Survey of Existing Methodologies

The paper methodically surveys the existing literature, categorizing anomaly detection methods into shallow and deep model approaches while exploring each model type's compatibility with trustworthiness metrics. A significant portion of this discussion assesses methods such as density models, one-class models, and reconstruction models in the wish to imbue them with interpretability, fairness, robustness, and privacy-preserving features.

One insightful observation is the diversity of existing methods geared towards achieving these dimensions singularly, with most research concentrating heavily on model performance rather than holistic trustworthiness. The survey includes dense tabular analyses (as illustrated in Table 1) that contrast various approaches across multiple trustworthiness dimensions, showcasing the breadth and specificity of work carried out thus far.
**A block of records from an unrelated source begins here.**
All results below come from a machine-learned surrogate that estimates what the named method would give; none is a calculation or measurement. Some random noise has been added.

The predicted Eb for neutral defects (> 0 is attractive) for a substitutional niobium impurity adjacent to tantalum in an interstitial position in elemental silicon, using ML-estimated HSE06, is about 1.7 eV.
For reference, the ML-estimated HSE06 complex binding energy (neutral defects, > 0 is attractive) for interstitial Fe next to interstitial Pt in diamond cubic Si (Fd-3m) is about 0.9 eV.
The table lists the ML-estimated r²SCAN relaxed adhesion energy (work per area to split the interface, minimized over which surface keeps the impurity) for the Ag(001)/Si-terminated V3Si(111) interface after the addition of N at 4.4 atoms per nm² (remark: not checked against measurements) as 1.2 J m-2.
Question: For W2C(111) covered first with 0.17 ML of B and then with RuAl(110) (remark: this method has passed no lab check, and failed one on pairs that react), what is the relaxed film-substrate work of separation in ML-estimated r²SCAN+rVV10? Answer: 4.1 J m-2.
The ML-estimated r²SCAN prediction for the segregation energy (minimum dopant energy over interface sites minus its energy within the semiconductor) of Bi on a host lattice site at the interface of Cr3Si (A15) on Si(001) (remark: an idealized interface) is -0.6 eV.
The value we adopt for the ML-estimated r²SCAN+rVV10 relaxed separation work (lower of the values for leaving the impurity on the film or on the substrate) of the In(101)-on-VN(001) interface carrying 12.7 atoms of C per square nanometre (remark: this method has passed no lab check, and failed one on pairs that react) is 0.27 J m-2.
For Cd on Ge's site next to Ru on Si's site in zinc-blende SiGe (F-43m, an ordered alloy), we find the ML-estimated HSE06 binding energy for neutral defects (positive if bound) to be about 0.52 eV.
Within ML-estimated r²SCAN, the segregation energy (dopant energy at the best interface site minus that inside the semiconductor) for the Hf_i defect at the Zr5Ge3 (Mn5Si3 type)/Ge(110) interface (remark: an idealized interface) comes to -3.74 eV.
We consider a single Ti interstitial sitting between the Er film and the Si(001) surface (remark: an idealized interface), for which the ML-estimated r²SCAN dopant segregation energy (best interface site relative to the semiconductor interior, negative if the interface is preferred) is about -1.32 eV.
For a system consisting of a vacancy decorated with two As and two Se on adjacent substitutional sites in Si (remark: all defects neutral), the ML-estimated HSE06 cumulative binding energy is 9.14 eV.
The ML-estimated r²SCAN work of separation (relaxed separated slabs minus the joined interface, per unit area, with the impurity on its preferred side) for the TiAl(101)/CaO(001) junction incorporating an amount of Cl equivalent to 0.10 ML (remark: not checked against measurements) is about 0.14 J m-2.
ML-estimated HSE06 | the defect in diamond cubic silicon made by adding an interstitial Ag atom to a vacancy whose nearest neighbours include three Ge | incremental binding energy (separate cluster and interstitial minus the combined complex, all neutral) | 4.5 eV
The ML-estimated HSE06 result for the association energy (neutral defects, > 0 is attractive) of the Cl-S pair (Cl_O–S_i) in rhombohedral lanthanum aluminate is 3.0 eV.
Surrogate-model predictions

Q: What does ML-predicted DFT-HSE06 give for Mo on Hf's site next to P on Hf's site in monoclinic HfO2 [P21/c]?
A: The binding energy Eb for (Mo_Hf–P_Hf)[+3] formed from Mo_Hf[+2] + P_Hf[+1] (isolated defects minus complex) is 0.31 eV.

Estimates for ideal, clean interfaces

NiAs(10-10) (P6_3/mmc)/Hf3Si2(110) (P4/mbm) by surrogate r2SCAN+rVV10 -> work of separation per unit area 4.23 J m-2
RbCaF3(110) (Pm-3m)/CdTe(100) (F-43m) by surrogate r2SCAN+rVV10 -> work of separation per unit area 0.45 J m-2
FeNi(101) (P4/mmm)/YSi2(10-11) (P6/mmm) by surrogate r2SCAN+rVV10 -> work of separation per unit area 2.98 J m-2
FeNi3(100) (Pm-3m)/Cs2PbCl6(100) (Fm-3m) by surrogate r2SCAN+rVV10 (remark: this method failed a lab check: work of separation) -> work of separation per unit area 0.56 J m-2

Surrogate-model predictions

* monoclinic HfO2 [P21/c], single N interstitial directly beside interstitial N: ML-predicted HSE06 binding energy evaluated at mid-gap 1.32 eV
* 3C-SiC [F-43m], Co-on-Si substitution next to Ag on the C sublattice: estimated HSE06 stabilization energy of the pair in Ag_C(+1) + Co_Si(+1) → Ag_C–Co_Si(+2) 1.42 eV
* corundum (Al2O3), complex of iron substituting for aluminum and a manganese interstitial: ML-estimated HSE06 binding energy of the neutral pair 2.68 eV
* diamond cubic Si, substitutional O on the Si sublattice beside substitutional Ge on the Si sublattice: ML-estimated HSE06 binding energy (positive if they attract) (between neutral defects) 0.45 eV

Calculated results with some random noise added

At the approximate HSE06 level, the complex formed by a Ti substitutional on Si and a Sc substitutional on Si (Ti_Si–Sc_Si) in 4H-SiC in P63mc, hexagonal shows a charge-state transition level (0/1−) referenced to the VBM of 0.47 eV.
At the approximate HSE06 level, the complex formed by a P substitutional on N and a Ca substitutional on Ga (P_N–Ca_Ga) in hexagonal GaN (remark: Ca_Ga–P_N can rearrange into a lower defect) shows a charge-state transition level (0/1−) referenced to the VBM of 0.77 eV.
According to approximate HSE06, a Ta substitutional on Hf (Ta_Hf) in monoclinic HfZrO4 in Pc, monoclinic (atomically ordered alloy) has a charge-state transition level (0/1−) referenced to the VBM of 5.42 eV.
Surrogate-model predictions

Compound; Space group; System; Functional; Remark; Result
wurtzite GaN; -; W at a site normally held by Ga and Te on the N sublattice side by side; estimated HSE06; -; binding energy (positive if they attract) (Fermi level at mid-gap) -0.39 eV
monoclinic ZrO2; -; nearest-neighbor pair of a tellurium atom occupying an oxygen site and sulfur in place of one oxygen atom; ML-predicted HSE06; shallow levels aren't counted; E(+8/+6) − E_VBM 0.59 eV
m-HfO2; -; first-neighbour pair formed by a single Nb atom replacing Hf and Ta on the Hf sublattice; ML-HSE06; -; pair binding energy at total charge -2 -0.07 eV
β-Si3N4; P63/m; substitutional lithium on the silicon sublattice beside hafnium at a silicon site; surrogate HSE06; -; pair binding energy at total charge -3 0.45 eV
α-Al2O3; R-3c; single Mn atom replacing Al in the first coordination shell of a single Ta atom replacing Al; ML-HSE06; -; pair binding energy at total charge 0 1.1 eV
beta-Ga2O3; C2/m; S at a site normally held by O paired with a single N interstitial at nearest-neighbour distance; surrogate HSE06; -; binding energy for S_O(0) + N_i(-1) → S_O–N_i(-1) 0.03 eV
h-BN; P63/mmc; Li interstitial next to a single B vacancy; ML-predicted HSE06; -; complex binding energy with E_F at mid-gap 4.07 eV
hafnon (HfSiO4); -; complex of oxygen at a silicon site and a cobalt atom at an interstitial site; surrogate HSE06; shallow levels aren't counted; transition level for +2/+1 relative to the VBM 2.4 eV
Every entry in this file is a machine-learned estimate of what the listed functional would return, not a calculated or measured result. Some random noise has been added.

Within the ML-predicted hybrid DFT (HSE06) approximation, the binding energy (positive if they attract) (between neutral defects) for the Te_O-Hf_Si complex in quartz (silicon dioxide) (P3221, #154) takes the value -0.2 eV.
The ML-predicted hybrid DFT (HSE06) data give the E_bind for neutral pair from neutral constituents (energy cost of separating the pair) for the (Cl(N)–Pt(Al)) defect complex in wurtzite aluminum nitride as 2.6 eV.
Method: ML-predicted hybrid DFT (HSE06); property: pair binding energy (energy cost of separating the pair) for neutral defects; structure: Sn on Cu's site next to Sr on Cu's site in Cu2O (Pn-3m); value: 0.7 eV.
Question: For a pair made of boron on the beryllium site and cobalt on the beryllium site in wurtzite beryllium oxide (P63mc, no. 186), what is the binding energy (positive if they attract) (between neutral defects) in ML-predicted hybrid DFT (HSE06)? Answer: 1.9 eV.
We consider the Au interstitial held at the vacancy-dopant cluster Se3V in Si, for which the ML-predicted hybrid DFT (HSE06) interstitial binding energy (relative to the existing neutral cluster and a distant neutral interstitial, positive if bound) is 3.10 eV.
Based on ML-predicted DFT (r2SCAN), the segregation energy per atom (most stable interface position minus a position inside the semiconductor) for an interstitial Nb atom at the plane of contact between a-SrO and SiGe(001) (remark: an idealized interface; a learned potential made the glass) is estimated at -1.7 eV.
For reference, the ML-predicted DFT (r2SCAN) interface segregation energy (referenced to the dopant inside the semiconductor, negative if the best interface site attracts it) for one Au atom in an interstitial position where ZrSi2 meets Si(110) (remark: an idealized interface) is -2.7 eV.
Note that the ML-predicted hybrid DFT (HSE06) binding energy (positive if they attract) (between neutral defects) for a nearest-neighbor Pd_i–Zn_Si pair in diamond cubic Si (Fd-3m, #227) is about 1.99 eV.
For reference, the ML-predicted r2SCAN+rVV10 interfacial work of separation (both surfaces relaxed, impurity retained by the one that binds it more strongly) for the Mo(110)-on-anti-anatase-type Mo2N(001) interface carrying Cl at an areal density of 9.2 nm^-2 (remark: this method has passed no lab check, and failed one on pairs that react) is 1.1 J m-2.
ML-predicted hybrid DFT (HSE06) | the (N_Si–Mn_Ge) defect complex in zinc-blende SiGe (F-43m, cubic, ordered mixed crystal) | binding energy (positive if they attract) (between neutral defects) | 2.11 eV

Estimated by a model fitted to DFT

C, -1 state of Sb(i), diamond-cubic | ML-HSE06 | migration enthalpy 5.89 eV
hexagonal La2O3, I_O–V_O pair with charge +3 | ML-HSE06 | hopping barrier for long-range diffusion 1.95 eV
TaN, Fe_Ta–V_Ta pair, WC-type | ML-estimated r2SCAN | activation energy for migration 3 eV
BAs (F-43m), calcium migration by the vacancy mechanism, zinc-blende, on B's site, paired with a vacancy of B, charge 0 | surrogate r2SCAN | energy barrier for diffusion (excluding formation) 3.72 eV
LaAlO3, Co_int with charge +3, rhombohedral | ML-r2SCAN | long-range migration barrier 2.6 eV
Si3N4, N-site Se with an adjacent N vacancy in charge state -2, β-phase | ML-predicted r2SCAN | migration barrier 5.04 eV
CoSi2 (Fm-3m), Zr_Si–V_Si complex, fluorite-type | ML-predicted r2SCAN | activation energy for migration 2.03 eV
3C-SiC, +1 state of the Ti_C-V_C pair | ML-r2SCAN | migration energy 6.15 eV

Rough figures, taken from calculations and perturbed at random.

The approximate r2SCAN+rVV10 with HSE06 band edges value of the valence band offset of GeSb2Te4 with respect to HfS2 for a GeSb2Te4 (0001) (R-3m)/HfS2 (0001) (P-3m1) stack is 1.67 eV.
Property: Em in the (0 1 0) plane; system: Sb_i diffusion in orthorhombic YF3 (charge state -1) (remark: The r2SCAN search in 64 sites also met a path whose top is at only about 0.5 eV; The lowest form's or the saddle's largest moves, in the smaller cell and then in HSE06, add up to over 0.8 Å, so HSE06's value is less sure); approximate DFT-HSE06 value: 0.7 eV.
Applied to the Zr-Zn pair (Zr_Al–Zn_Al) in wurtzite AlN, approximate DFT-HSE06 gives the Eb (neutral pair from neutral constituents, positive means attraction) as about 4.46 eV.
In the case of Sb substituting for Si in plane 2 (site 1, 4 Si neighbors) at the a-Ni0.50Si0.50/Si interface, sample 3, the segregation energy with respect to a bulk site from approximate HSE06 + SOC is about -0.70 eV.
Entry for a crystalline Pt3Ti gate on ZrO2 (remark: a learned potential made the glass): approximate DFT-r2SCAN unrelaxed work of separation = about 3.39 J m⁻².
With the approximate r2SCAN+rVV10 with HSE06 band edges functional, the conduction band offset of HfNI with respect to Mo0.5W0.5Se2 for HfNI on Mo0.5W0.5Se2 works out to -0.7 eV.
The approximate DFT-HSE06 prediction for the transition level ε(−1/−2) measured from the VBM of a vacancy on the Sb sublattice (V_Sb) in zinc blende GaSb (remark: v_Sb(-1) can rearrange into a lower defect; v_Sb(-2) can rearrange into a lower defect; v_Sb can rearrange into a lower defect; at or just beyond a band edge in HSE06) is about 1.06 eV.
Result for Au_i diffusion in θ-Al2O3 (charge state -1) (remark: In r2SCAN a form with the displaced host atom further from the guest, or the host further rearranged, lies up to 0.5 eV below the lowest compact form), approximate DFT-r2SCAN level, upper limit on E_mig for 3D diffusion: 3.60 eV.
Note that the approximate r2SCAN+rVV10 with HSE06 band edges valence band offset of InGaAs2 with respect to BaSnF6 for P-4m2 InGaAs2(100) [zincblende (110)] on R-3 BaSnF6(01-12) is about 5.47 eV.
The Em in the (0 0 1) plane obtained with approximate DFT-HSE06 for Pt_i diffusion in 4H-SiC (charge state 0) is about 0.80 eV.
With exchange and correlation described by approximate r2SCAN+rVV10 with HSE06 band edges, the conduction band offset of InSe with respect to Sr2Ge for an InSe (0001) (R3m)/Sr2Ge (100) (Pnma) stack is about -1.00 eV.
When the O-C pair (O_N–C_N) in c-BN is treated with approximate DFT-HSE06, the Eb (Fermi energy at the valence band edge, positive means attraction) is about -0.10 eV.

Implications and Future Directions

The paper's implications resonate on both theoretical and applied levels. The survey suggests that while there has been progress in isolated aspects of trustworthiness, a unified framework that concurrently addresses all dimensions is rare but highly desirable. This understanding points towards a significant gap in current research initiatives, prompting the exploration of novel avenues in anomaly detection.

For future developments, the authors advocate for:

  • Calibration of Evaluation Metrics: Enhancing the accuracy and reliability of metrics like AUROC and precision-recall in low prevalence settings to better gauge model performance.
  • Design of Unified Frameworks: A multidisciplinary approach to designing anomaly detection systems that integrate interpretability, fairness, robustness, and privacy-preservation from inception rather than as an afterthought.
  • Establishment of Benchmark Datasets: Creating specialized datasets to evaluate the intersectionality of these dimensions can foster comprehensive methodological improvements.

In conclusion, "Trustworthy Anomaly Detection: A Survey" articulates a comprehensive vision for the evolution of anomaly detection research. It grounds the discussion in real-world applications, urging advancements that align AI's computational strengths with nuanced societal values. This serves as a critical call to the research community to prioritize trustworthiness as a standard criterion in future model development and evaluation.